#### WHAT TO WORK ON
Search the records for the string "constrained" and copy every line in which it appears.
======== RECORDS FOR THIS TASK
{"formula": "SNF", "sg": "P-421c", "case": "at 2 GPa", "xc": "HSE06+D3(BJ)", "calculated bandgap [eV]": 4.77}
{"formula": "PbBrI", "sg": "R-3m", "case": "at 3 GPa", "xc": "LDA (VWN)", "calculated bandgap [eV]": 1.69}
{"formula": "Ga₄Au₂YCa", "sg": "Amm2, #38", "xc": "HISS", "calculated bandgap [eV]": 0.00}
{"formula": "arsenopyrite-type RuSbS", "xc": "DFT (PBEsol)", "calculated bandgap [eV]": 0.93}
{"formula": "SnMgF₆", "sg": "R3̄, #148", "xc": "WC", "calculated bandgap [eV]": 5.38}
{"formula": "Pt₂WS₂Se₄", "sg": "P3m1, #156", "xc": "hybrid DFT (HSE06)", "calculated bandgap [eV]": 0.00}
{"formula": "Zn₂CdMg₂Te₅", "sg": "I4̄m2, #119", "xc": "HSEsol", "calculated bandgap [eV]": 2.27}
{"formula": "TaMg₂N₃", "sg": "Cmc2₁, #36", "xc": "DFT (PBEsol)", "calculated bandgap [eV]": 2.95}
{"formula": "Ga2AlB2P5", "sg": "Cm", "case": "on the lattice of Ga2AlB2As5", "xc": "DFT-LDA", "calculated bandgap [eV]": 0.77}
{"formula": "CrB-type ScSi", "sg": "Cmcm", "case": "-2% uniaxial strain along [010]", "xc": "hybrid DFT (HSE06)", "calculated bandgap [eV]": 0.00, "lab value": "unstrained ScSi (Cmcm): band gap 0 eV (metallic, no gap)"}
{"formula": "Cr3Si-type PtV₃", "case": "(001)-plane biaxial strain: +2.4%, cell clamped out of plane", "xc": "hybrid DFT (HSE06)", "calculated bandgap [eV]": 0.00, "lab value": "unstrained PtV3 (Pm-3n): band gap 0 eV (a metal, no gap)"}
{"formula": "Hg₄ZnMgS₅Se", "sg": "Cm, #8", "xc": "hybrid DFT (HSE06)", "calculated bandgap [eV]": 1.08}
{"formula": "Ga4As2BiP", "sg": "I-4", "case": "-0.8% biaxial strain in the (110) plane", "xc": "HSE12s", "calculated bandgap [eV]": 0.81}
{"formula": "Na2TlPSe4", "sg": "I-42m", "xc": "hybrid DFT (HSE06)", "calculated bandgap [eV]": 2.78}
{"formula": "Hf₃Ca₂O₈", "sg": "C2/m, #12", "xc": "TPSSh", "calculated bandgap [eV]": 5.24}
{"formula": "ScCuIn", "sg": "F-43m", "case": "on the lattice of ScZnIn", "xc": "optB88-vdW", "calculated bandgap [eV]": 0.00}
{"formula": "AlZr₃", "sg": "Pmmn, #59", "case": "constrained to the Zr₃Sn lattice", "xc": "HSEsol", "calculated bandgap [eV]": 0.00, "lab value": "unstrained AlZr3 (Pm-3m): band gap 0 eV (a metal, no gap)"}
{"formula": "Ga₃MgBa", "sg": "F222, #22", "xc": "HSEsol", "calculated bandgap [eV]": 0.00}
{"formula": "Ca₄AsPO", "sg": "I4mm, #107", "xc": "DFT (PBEsol)", "calculated bandgap [eV]": 1.16}
{"formula": "AuAg₃Se₂", "sg": "R3̄c, #167", "case": "constrained to the Na₃AuSe₂ lattice", "xc": "MS-B86bl", "calculated bandgap [eV]": 1.25, "lab value": "unstrained AuAg3Se2 (I4132): band gap 0.9 eV (powder, diffuse reflectance)"}
{"formula": "wurtzite HgSe", "xc": "DFT-LDA", "calculated bandgap [eV]": 0.00, "lab value": "HgSe (F-43m): band gap 0.0 eV (zero-gap material)"}
{"formula": "M'-YTaO4", "sg": "P2/c", "case": "-2% biaxial strain in the (100) plane", "xc": "DFT (r2SCAN)", "calculated bandgap [eV]": 4.55, "lab value": "unstrained YTaO4 (P2/c): band gap 5.1 eV (powder, absorption edge and luminescence excitation)"}
{"formula": "Cd₂C₃", "sg": "C2/m, #12", "xc": "hybrid DFT (HSE06)", "calculated bandgap [eV]": 1.03}
{"formula": "ZnTl2SiSe4", "sg": "I-42m", "xc": "DD-RSH-CAM+SOC", "calculated bandgap [eV]": 1.02}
================
#### RESULT OF THIS EXERCISE
{"formula": "AlZr₃", "sg": "Pmmn, #59", "case": "constrained to the Zr₃Sn lattice", "xc": "HSEsol", "calculated bandgap [eV]": 0.00, "lab value": "unstrained AlZr3 (Pm-3m): band gap 0 eV (a metal, no gap)"}
{"formula": "AuAg₃Se₂", "sg": "R3̄c, #167", "case": "constrained to the Na₃AuSe₂ lattice", "xc": "MS-B86bl", "calculated bandgap [eV]": 1.25, "lab value": "unstrained AuAg3Se2 (I4132): band gap 0.9 eV (powder, diffuse reflectance)"}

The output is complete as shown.